You want to start climbing the property ladder. You want to buy your own home. But there's just one problem: You don't have the cash for a 20 percent downpayment.
What should you do?
First, let's assess your current situation: Are you a first-time homebuyer? Or do you currently own a home? If you're already a homeowner, you might be in a better position than you realize.
You might not have $40,000 laying around in a bank account to make a 20 percent downpayment on a $200,000 home. But you do have equity in your existing home.
When you sell that home, you can use the equity to pay for your next home. The key is to write an offer that's contingent on the sale of your current home. This is a common contingency, so your real estate agent will easily be able to include it in your contract. And because this type of contingency is so popular, the seller shouldn't balk (unless you're in a hyper-competitive market.)
But what if you're underwater on your mortgage — or a first-time homebuyer? Read on.
#1: Apply for an FHA Loan
The Federal Housing Housing Administration, or FHA, insures loans for qualified first-time homebuyers. These are known as "FHA Loans."

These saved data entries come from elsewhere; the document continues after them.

Simulation summary

crystal & symmetry & observed & theory & result \\
\hline
CaSnO$_{3}$ & No. 14 & CaSnO3 (orthorhombic perovskite): band gap 4.4 eV & HSE06 hybrid DFT & computed smallest direct gap 4.30 eV; computed E$_{g}$ (with SOC) 4.24 eV; computed lowest direct energy gap with spin–orbit effects 4.31 eV \\
Fr$_{2}$KH$_{3}$ & No. 71 & - & HSE06 hybrid DFT & computed smallest direct gap 3.14 eV; computed E$_{g}$ (with SOC) 3.05 eV; computed lowest direct energy gap with spin–orbit effects 3.10 eV \\
LiCe$_{4}$OS$_{6}$ & No. 186 & - & HSE06 hybrid DFT & computed smallest direct gap 0.10 eV \\
Mg$_{2}$InWO$_{6}$ & No. 1 & - & HSE06 hybrid DFT & computed smallest direct gap 1.42 eV \\
C$_{7}$H$_{8}$N$_{2}$O & No. 4 & - & HSE06 hybrid DFT & computed smallest direct gap 4.83 eV; computed E$_{g}$ (with SOC) 4.62 eV \\
Cs$_{3}$CeSc$_{2}$Te$_{6}$ & No. 12 & - & HSE06 hybrid DFT & computed smallest direct gap 1.90 eV \\
CaSc$_{2}$O$_{4}$ & No. 63 & - & HSE06 hybrid DFT & computed smallest direct gap 4.69 eV; computed E$_{g}$ (with SOC) 4.48 eV \\
Sr$_{3}$IO$_{6}$ & No. 148 & - & HSE06 hybrid DFT & computed smallest direct gap 2.41 eV; computed E$_{g}$ (with SOC) 1.90 eV; computed lowest direct energy gap with spin–orbit effects 2.41 eV \\
Rb$_{2}$B$_{2}$P$_{2}$S$_{9}$ & No. 31 & - & HSE06 hybrid DFT & computed smallest direct gap 3.51 eV; computed E$_{g}$ (with SOC) 3.50 eV \\
BaAg2MgV2O8 & P-3 & - & HSE06 hybrid DFT & computed smallest direct gap 4.54 eV; computed E$_{g}$ (with SOC) 4.38 eV \\
LiCa2NpSe4 & P2/m & - & HSE06 hybrid DFT & computed smallest direct gap 1.19 eV \\
TlGeSbO$_{6}$ & No. 163 & - & HSE06 hybrid DFT & computed smallest direct gap 2.33 eV; computed E$_{g}$ (with SOC) 2.26 eV; computed lowest direct energy gap with spin–orbit effects 2.33 eV \\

At the BEEF-vdW level, Ba₄Cu₃Ge₂₀ clathrate shows a heat of formation of -0.3 eV per atom. According to DFT (PBEsol), Nd₃Te₄ (space group I4̄3d) has a heat of formation of -1.5 eV per atom. According to HSE06 hybrid DFT, scheelite-type BaWO4 (space group I41/a) has a heat of formation of -2.7 eV per atom. In the lab, it shows a formation enthalpy of -407.7 kcal/mol (298 K). According to RPBE, FeB-type HfSi (space group Pnma) has a heat of formation of -0.8 eV per atom. In experiments on HfSi (Pnma), the formation enthalpy is -34 kcal/mol, or -0.737 eV/atom (298 K, listed as formation energy).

Task: estimate the r2SCAN result for a neutral lutetium monovacancy (11-fold site) in monoclinic Lu4B3C4 (space group P2/m, no. 10) (vs. pure elements, 44 atoms/cell) (remark: doubtful: it includes the strain energy of another functional's geometry).
Answer: defect formation enthalpy ΔHf 6.17 eV

Q: What does PBEsol give for a neutral aluminum-on-ytterbium antisite defect (20-fold site) in monoclinic intermetallic YbCuAl2 (space group C2/m, no. 12) (vs. pure elements, 36 atoms/cell)?
A: The defect formation enthalpy ΔHf is 2.17 eV.

Task: estimate the mBEEF result for a neutral tellurium monovacancy in tetragonal Hg4SSeTe2 (space group I-42m, no. 121) (vs. pure elements, 32 atoms/cell) (remark: doubtful: it includes the strain energy of another functional's geometry).
Answer: defect formation enthalpy ΔHf 2.81 eV

Q: What does MACE-MPA-0 (machine-learned potential) give for a neutral Pd vacancy in MgPd2Au5 (space group Pbam) (32-atom cell, from the pure elements)?
A: The defect formation enthalpy ΔHf is 1.02 eV.

Q: What does PBEsol give for a neutral hafnium monovacancy in monoclinic hafnium titanium molybdenum nitride (HfTiMo2N2) (space group Pm, no. 6) (vs. pure elements, 24 atoms/cell)?
A: The defect formation enthalpy ΔHf is 2.78 eV.

Q: What does r2SCAN+SOC give for a neutral nitrogen monovacancy (next to 3 Cr and 3 W) in hexagonal tungsten molybdenum chromium nitride (W2MoCrN4) (space group P-6m2, no. 187) (vs. pure elements, 32 atoms/cell)?
A: The defect formation enthalpy ΔHf is 0.93 eV.

Task: estimate the PET-MAD-S 1.6 (machine-learned potential) result for a neutral lanthanum monovacancy (next to 10 Mg and 3 Pt) in orthorhombic intermetallic Mg4La2PtCu (space group Amm2, no. 38) (vs. pure elements, 32 atoms/cell).
Answer: defect formation enthalpy ΔHf 2.65 eV

Task: estimate the HSE06 result for a neutral chlorine monovacancy in a sheet of AgBrCl (vs. pure elements, 36 atoms/cell) (remark: doubtful: it includes the strain energy of another functional's geometry).
Answer: defect formation enthalpy ΔHf 0.17 eV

The FHA itself doesn't issue the loan. Rather, a financial institution such as a bank or credit union issues the loan, which is then insured by the FHA. This protects the lender from loss. Because the lender carries less risk, they can offer the loan at rock-bottom interest rates.
The result: you get a mortgage loan at a low interest rate with as little as 3.5 percent down.
However, there are two drawbacks or limitations to taking out an FHA loan.
First, you're only qualified to spend 31 percent of your gross monthly income on all housing-related expenses, including your mortgage, property taxes, insurance, plus any homeowner's association (HOA) fees. In other words: If you gross $5,000 per month, you can spend no more than $1,550 per month on housing.
Of course, that's not entirely a "drawback." Yes, it's a limitation. But it's a limit that will prevent you from tackling a mortgage that you can't afford.
Second, you'll be required to pay private mortgage insurance, or PMI, until you reach 20 percent equity. The rates vary, but as a rough ballpark, expect to pay an additional $40 – $50 per month on every $100,000 of mortgage that you carry. (This will be lumped into your 31 percent limitation.)
#2: Look to City Programs
Many cities offer downpayment assistance to its residents. For example, a program called Invest Atlanta offers $10,000 – $20,000 in mortgage assistance (in the form of an interest-free second mortgage) to people who buy a home withCity of Atlanta limits. Likewise, the City of San Francisco will lend first-time homebuyers up to $200,000 to put toward their downpayment.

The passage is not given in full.